One critical distinction between these tools is whether or not they support tags for metrics. A tag is either a string or a key-value pair, and it fundamentally changes how to approach metric naming.

For example, let's consider a metric called stream.users.connected for a chat application, which is a gauge type—i.e. it reflects the absolute state of a value at a time, not a count or rate.

Because we care about uptime, we want to ensure that we have redundancy and the ability to scale horizontally, so we can have more than one server (or pod) running our streaming connection service at a time.

Since this is a guage, if two or more running copies of the service send values, we won't get all of them, we'll only get the last one, and if we're lucky we may see some rapid fluctuation. We need a way to disaggregate this metric and then sum up those individual values in order to know the total number of connected users.

Without tags, we might do something like add a per-host prefix or suffix to the metric name itself, e.g. stream.users.connected.192_168_3_18. This means we disaggregate by metric name and then do our aggregation on the fly later, e.g. we might make a graph of sum(stream.users.connected.*).

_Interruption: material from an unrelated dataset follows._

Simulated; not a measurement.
{"material": "amorphous B₇₀Ca₃₀ oxide", "nominal_atomic_percent": {"B": 29.79, "Ca": 12.77, "O": 57.45}, "how_its_cells_were_made": "The learned potential PET-MAD-S 1.6 cooled 6 melts of about 101 atoms (starting temperature 2500 to 2900 K) at 69 to 80 K/ps, with its pressure corrected to DFT's, to 45% of their starting temperature, and then to 300 K in a few ps. VASP, in r²SCAN+rVV10 without spin, then relaxed each glass's atoms and volume at 0 K. Springs kept the hot anions from pairing. So fast a quench leaves more disorder than a real glass has, and the composition may really crystallise or unmix.", "caution": "Some of these results are doubtful; see the notes after them.", "cell": "Number 4 of 6. One cell's values scatter about the glass's.", "atoms_in_the_cell": {"B": 30, "Ca": 13, "O": 58}, "structure": {"method": "A learned potential's quench, last relaxed in r²SCAN+rVV10 by our DFT code.", "cubic_cell_side_angstrom": 10.523, "positions_angstrom": {"B": [[2.85, 3.5, 3.76], [6.63, 1.25, 6.5], [1.49, 0.24, 5.94], [9.25, 7.43, 9.12], [3.16, 5.58, 9.67], [2.64, 8.15, 7.33], [8.31, 5.11, 9.63], [3.32, 9.51, 0.94], [7.95, 8.6, 5.2], [3.88, 0.87, 8.5], [9.77, 9.89, 9.71], [6.74, 5.46, 1.12], [2.41, 5.74, 3.92], [4.67, 9.29, 7.46], [0.54, 6.8, 7.33], [8.6, 9.18, 7.59], [2.19, 3.51, 9.68], [0.62, 6.94, 2.96], [9.56, 2.01, 3.03], [8.21, 3.43, 4.75], [1.21, 1.61, 4.01], [5.97, 8.39, 1.48], [10.28, 3.7, 8.89], [4.29, 4.95, 5.2], [0.34, 6.11, 5.13], [8.53, 0.98, 0.95], [1.6, 10.27, 8.44], [4.5, 7.5, 10.29], [4.63, 0.73, 2.1], [8.45, 3.97, 7.35]], "Ca": [[8.73, 8.11, 1.74], [0.61, 4.64, 1.26], [6.35, 6.68, 7.43], [6.8, 10.45, 3.34], [6.51, 0.1, 9.62], [1.18, 1.01, 0.93], [9.46, 1.26, 6.61], [4.78, 3.23, 0.21], [3.45, 8.59, 3.81], [3.95, 1.28, 5.17], [7.42, 3.21, 1.88], [1.27, 7.93, 10.43], [6.34, 6.16, 3.79]], "O": [[1.09, 1.5, 5.39], [4.22, 6.46, 9.41], [8.0, 3.64, 6.13], [2.42, 4.54, 3.02], [7.56, 4.17, 3.88], [9.62, 4.33, 9.88], [3.75, 3.64, 4.81], [7.86, 4.85, 8.2], [3.73, 5.99, 4.46], [9.56, 8.52, 10.07], [1.46, 5.38, 4.97], [9.49, 0.11, 0.48], [2.0, 6.92, 3.19], [6.86, 9.4, 1.27], [3.3, 4.27, 9.18], [9.85, 3.09, 2.19], [5.32, 5.13, 5.98], [1.84, 7.12, 6.93], [5.37, 1.84, 1.96], [7.68, 1.65, 0.19], [8.29, 8.96, 3.95], [6.19, 1.11, 5.32], [2.34, 10.03, 5.24], [9.61, 3.29, 7.74], [8.45, 7.91, 7.99], [5.72, 8.94, 8.18], [0.66, 10.23, 9.54], [5.63, 4.86, 1.65], [1.08, 3.41, 8.88], [3.91, 8.29, 6.79], [4.25, 0.12, 7.31], [4.22, 0.03, 0.93], [2.56, 0.78, 8.84], [4.42, 0.14, 3.31], [2.24, 8.96, 8.35], [0.27, 1.14, 3.19], [8.5, 1.15, 2.37], [4.79, 1.57, 9.15], [0.1, 7.02, 8.58], [2.17, 9.55, 1.61], [5.37, 8.13, 2.66], [9.04, 2.33, 4.43], [10.26, 6.23, 6.37], [10.31, 6.77, 4.05], [3.53, 8.41, 0.1], [0.16, 6.98, 1.72], [8.58, 6.46, 9.85], [8.98, 10.2, 8.49], [2.27, 2.97, 0.38], [5.71, 7.59, 0.32], [7.51, 6.3, 1.84], [7.24, 4.7, 10.52], [7.22, 1.37, 7.59], [2.11, 5.86, 10.42], [8.44, 9.53, 6.27], [0.91, 0.07, 7.17], [2.37, 2.21, 3.52], [7.08, 7.62, 5.52]]}}, "density": {"method": "The volume that VASP's r²SCAN+rVV10 gave after the learned potential's quench.", "known_error": "It was 4% from the measured density (root mean square) in 45 oxide glasses and dense films.", "g_per_cm3": 2.53}, "thermal_conductivity": {"method": "Calculated by the harmonic theory of Allen and Feldman, in r²SCAN+rVV10 without spin, by our plane-wave PAW DFT code. That relaxed the cell's atoms again at its volume, to 0.003 eV/Å, and found its force constants by perturbation theory, at 500 eV and Γ. They were interpolated to 4×4×4 wavevectors, with the long-ranged forces of the Born charges. A mode's diffusivity sums its couplings to the others by the heat flux, and we gave that sum's delta function a Gaussian's standard deviation of 1.7 meV, which is four spacings of the lower half of the modes. The modes have Bose–Einstein statistics, and the structure is frozen at every temperature. Anharmonicity, the long free paths of sound waves, any electrons' heat and a film's interfaces are left out.", "known_error": "It usually reads low, and it failed its check on films. For about 55 bulk oxide glasses at room temperature, it gave a median 0.8 of the measured value, and 0.65 to 1.1 for eight in ten. About a quarter of those were measured as diffusivities, which we multiplied by our own heat capacities. For 19 oxide and nitride films the median was 0.8 too, but that range was 0.5 to 1.6, and it predicted the changes between one laboratory's films no better than assuming none. In–Zn and In–Ga–Zn oxides read 0.45 to 0.75, and no oxide of Hf or Zr could be checked. Other temperatures are nearly unchecked, and the cold values can be much lower still, as Si₃N₄'s was at 100 K.", "at_300_k_w_per_m_k": 0.69, "along_x_y_and_z_at_300_k_w_per_m_k": [0.621, 0.692, 0.757], "by_temperature_w_per_m_k": {"100 K": 0.406, "150 K": 0.523, "200 K": 0.597, "250 K": 0.65, "300 K": 0.69, "400 K": 0.75, "500 K": 0.792, "600 K": 0.822}}, "dielectric_response": {"method": "Perturbation theory in r²SCAN+rVV10 by our DFT code, on a shifted 2×2×2 mesh, with the ions' part from the harmonic modes at Γ. One soft mode can dominate that part in a cell.", "known_error": "These weren't themselves checked against measurements. In 356 oxide cells both constants were a median 2% above those of a method in VASP, whose static constant erred by about 25% against measured oxides. That one was 1.6 to 1.8 times too high for five of nine films with much La or Zr, and only 0.4 to 0.6 of the four highest measured constants, those of Nb₂O₅, SrTa₂O₆, LaLuO₃ and a bismuth borate.", "electronic_dielectric_constant": 2.6, "static_dielectric_constant": 8.05, "mean_born_charges_e": {"B": 2.16, "Ca": 2.39, "O": -1.65}}, "notes_on_the_results": {"caution": ["In this cell, as last relaxed in r²SCAN+rVV10 by our DFT code, boron has only two neighbours within 2 Å at 1 of 30 sites. The learned potential's fast quench often leaves such atoms, which a real glass needn't have. In r²SCAN+rVV10, cells with them typically have a harmonic mode at 1,800 to 2,100 cm⁻¹, which cells without them lack."]}, "run_times": ["r²SCAN+rVV10 relaxation, perturbation theory with a field and Allen–Feldman sums in our DFT code (101 atoms): 264 s on 16 vCPUs (AMD EPYC)."]}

With tags, we have another tool available: we may not need to change the metric name at all. We can aggregate by metric name, and disaggregate by tags later, e.g. stream.users.connected#host:192_168_3_18 (where host is a tag key and the IP address its value).

Another great example is counting or timing HTTP requests. Without tags, the metric name needs to contain all the things you want to be able to count by, e.g.

%HOST.http.request.%METHOD.%PATH.%STATUS_CODE

Then if you want to look at all requests to a particular path, you fill in the other variables with wildcards, e.g. *.http.request.*.some_path.*. Disaggregate the metric name in the application, and aggregate in the query.

With tags, the metric name can be much simpler, e.g.

http.request#host:%HOST,method:%METHOD,path:%PATH,status:%STATUS

Using a single metric with several tags means that counting sum(http.request) will give us the total number of requests, and we can dig further by specifying more tags. We aggregate by the metric name, and later disaggregate in the query.

That's why it's critically important to understand from both the client and the server whether or not tags are supported. The StatsD server and other implementations of the original protocol don't support tags, and so the client I maintain does not, either. If you named a metric expecting to use tags to disaggregate it later, you would lose data—if the metric was recorded at all.

(The true purpose of this post is that I wanted this idea somewhere easier to find than buried in Github issues or the statsd client docs.)